By the way, here’s a photo of Levina Spann (1817-1900), who married William Hodges (d. abt. 1849) (and then, following his death, William Ingle). As I’ve told you previously, Levina and William Hodges’ daughter Levina Elizabeth Hodges (1840-1912) married Asa Hiram Hill (1826-1865/1870), a brother to Rosanna Hill, who married 1) John H. Spann and 2) Patrick Ryan. As I’ve also indicated, Levina was a daughter of Hezekiah Spann (1781-1840/1850) and Mary H. Nanney (b. abt. 1791) — and a sibling of John H. and James Jasper Spann.

Levina Spann, Uploaded by jjmad55 to the Saints, Sinners, Kings, and Cutthroats tree at Ancestry
This photo of Levina Spann (Hodges) (Ingle) was uploaded by Ancestry member jjmad55 to his/her “Saints, Sinners, Kings, and Cutthroats” family tree.

Have I mentioned that a son of George R. and Catherine Ryan Batchelor — this was their son George Hugh Parks Batchelor (1883-1948) — married Louvina Spann (1892-1957)? Louvina (the name Levina/Lavina, commonly used in the Spann family, seems to have morphed into this spelling in her generation) was the daughter of James Knox Polk Spann (1859-1922) and Averilla Victoria Hughes (1862-1919). James was a son of Hezekiah M. Spann (1826-1879) — a brother of Levina Spann Hodges, John H. Spann, and James Jasper Spann.

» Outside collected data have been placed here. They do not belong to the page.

Within ML-r2SCAN+rVV10, HgB2Si6S2 (P-43m) is found to have a bulk modulus of 92 GPa.
amorphous 62.1SiO₂-24.2La₂O₃-8.7TiO₂-5SrO (mol%) was studied in ML-r2SCAN (remark: a learned potential made the glass), where its estimated energy gap including band tails equals 3.8 eV.
cubic cadmium selenide (111)A on a tantalum monoboride (111) substrate was studied in ML-r2SCAN+rVV10 (remark: this method failed a lab check), where its interface separation energy equals 1.7 J m-2.
Within ML-HSE06, ordered Sn₀.₂₅Si₀.₇₅S (Pm) is found to have an ion-clamped dielectric constant of 9.
Zr2Pd3Pt3 (Pmmm) was studied in ML-r2SCAN, where its bulk modulus equals 215 GPa.
Ca₃PN(110) on cesium sulfide (101) was studied in ML-r2SCAN+rVV10 with HSE06 band edges, where its band offset VBM(Ca₃PN) − VBM(Cs₂S) equals 2.2 eV.
HfOs on top of InAlP₂(001) was studied in ML-r2SCAN with HSE06 band edges (remark: this method failed a lab check), where its n-type barrier height equals 1.0 eV.
Within ML-r2SCAN with HSE06 band edges, La₃In on top of AlGaN₂(0001) (remark: this method failed a lab check) is found to have an n-type barrier height of 0.9 eV.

This is the ninth and final posting in a nine-part series about this topic. The previous posting in this series is here. That posting will end with a link pointing you back to the previous one in the series. By following links back from that posting, you can find the entire series on this topic.

If you’re interested in tracking Patrick Ryan’s Irish roots, my next series of postings pursues that topic. The first posting in that series is here.

2 thoughts on “Prob. Died Young, Or How Pat Ryan Lost His Eye (As a Union Soldier) (9)

  1. Thank you so much for posting a photo of Lavina Spann Ingle. Lavina was my gggrandmother and I’m so grateful to see a photo of her.

    Like

    1. You’re welcome! I’m so happy I found it and could share it. So many connections between your Spanns and my Batchelors and Ryans in Grant County, Arkansas — not to mention that the Batchelors and Spanns were both in Hardin County, Tennessee, before coming to Arkansas. I think probably from my postings you know that Lavina’s brother John H. Spann married Rosanna Hill, and after John died, Rosanna married Patrick Ryan, my grandmother’s uncle. Happy to be in touch.